The Constitutional Court resolved to amend the law immediately and restore the rights of victims of repressions. However, a year later, the court’s decision has not been implemented and risks remaining unimplemented.
Bill №988493-7, introduced to the State Duma by the government, essentially preserves the situation unaltered. It leaves housing provision to victims of the repressions to the discretion of regional authorities and provides no guarantees whatsoever for the immediate–as it is formulated in the Constitutional Court’s decision–restoration of the rights of rehabilitated persons. Victims of repressions will be able to obtain housing only by joining the general queue, that is in 25-30 years at best. They simply won’t live until their return.
In the opinion of the Presidential Human Rights Council, the Presidential Commission on Rehabilitation for Victims of Political Repressions, and Russian Human Rights Ombudsman T. N. Moskalkova, and according to the conclusion of Russia’s Public Chamber, this bill does not correspond to the Constitutional Court’s decision.
More than 80,000 people have already signed a petition in support of the “Gulag children” and against the government’s bill.
Two UN special reports have called on Russia to provide “Gulag children” with housing within two years’ time.
State Duma Deputies S. M. Mironov and G. P. Khovanskaya have introduced an alternative bill (№1024052–7). According to it, victims of repressions must within one year receive federal payments for housing—by analogy with World War II veterans, Chernobyl survivors, and resettlers from the Far North. This bill would make it possible to implement the Constitutional Court’s decision in full and without serious strain on the budget; however, the government has issued a negative conclusion on it. As a result, the State Duma has passed on first reading the government’s bill and rejected the alternate proposal.
The government’s position with respect to the bill forces one to think that the condemnation of the repressions and sympathy for the victims stated in the government’s Concept of State Policy Toward Perpetuating the Memory of the Victims of Political Repressions is declarative in nature.
However, the government’s bill can still be amended on second reading.
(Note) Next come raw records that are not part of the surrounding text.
Simulation summary

Formula & Symmetry & Case & expt. & Method & Remark & Result \\
\hline
InAlAsSb & P3m1 & (11-20) surface, 4.3 Å film & - & DFT (LDA) & - & ionization potential (IP) 5.5 eV \\
SnSe$_{2}$ (tin diselenide) & #141 & Bi$_{Sn}$, site fraction 1/8 & - & SCAN & doubtful: it includes the strain energy of another functional's geometry & energy of substitution 1.0 eV \\
Li4La4SiGe5 & Cm & - & - & DFT-HSE06 & doubtful: it includes the strain energy of another functional's geometry & formation energy referenced to the Cmcm phases of Li$_{2}$La$_{2}$Ge$_{3}$ and Li$_{2}$La$_{2}$Si$_{3}$ -5.194 meV/atom \\
TiC & - & (001) film, about 9 Å thick, with Hf for the outermost Ti & - & DFT-r2SCAN & - & WF 3.9 eV \\
VNbS$_{4}$ & #65 & - & - & vdW-DF-cx & doubtful: it includes the strain energy of another functional's geometry & E$_{form}$ -1.1 eV/atom \\
hexagonal perovskite rubidium nickel chloride & - & - & ordered moment 1.5 μB (hexagonal, for Ni, 4.2 K) & DFT-PBE & - & single-crystal elastic constant C44 0.62 GPa; maximum local spin moment 1.481 μ_B; Poisson's ratio (Voigt–Reuss–Hill average) 0.375 \\
LaLuY$_{2}$O$_{6}$ & #6 & - & - & SevenNet-l3i5 (machine-learned potential) & - & shear modulus (VRH average) 39.73 GPa; Young's modulus E in the Hill approximation 108.0 GPa; max. Γ phonon freq. (computed cell) 569.9 cm⁻¹; formation energy referenced to the P2/m phases of LaYO$_{3}$ and LuYO$_{3}$ 5.281 meV/atom; Poisson's ratio (Voigt–Reuss–Hill average) 0.360; isotropic aggregate V$_{P}$ 5.159 km/s \\
Bi & - & (11-20) film, about 14 Å thick, with Sn for the outermost Bi & - & DFT-PBEsol & - & WF 4.0 eV \\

On 16 December, a group of members of parliament introduced changes to the State Duma that amend the government’s bill using provisions from the alternate bill.
We call on the President and government to support the submitted changes.
We call on the State Duma to pass this law, whereby returning victims of repressions can be given housing in a short period of time.
Very few “Gulag children” are still alive. At one time, the State destroyed their families and condemned them to a life in exile. They are a living reminder that the consequences of Soviet repressions have yet to be dealt with properly. At the hearings in the Constitutional Court, M. Yu. Barshchevsky, the government representative supporting the declarants, said, “State power fractured their life. And today someone is looking for legal hooks so they can say, ‘Oh no, we’re not responsible for anything, we have nothing to do with this.’ But you and I are the present-day authority. And if we do not take responsibility for the actions of the previous authority, then just think what’s going to happen with our descendants.” A society that has not atoned for the crimes of the past does not have a future.
The Russian State has the chance to repay its debt to the “Gulag children” so that they can return home at last.
Society expects this.
It has been prescribed by the Constitutional Court’s decision.
It is just and right.
If it is not done now, later will be too late.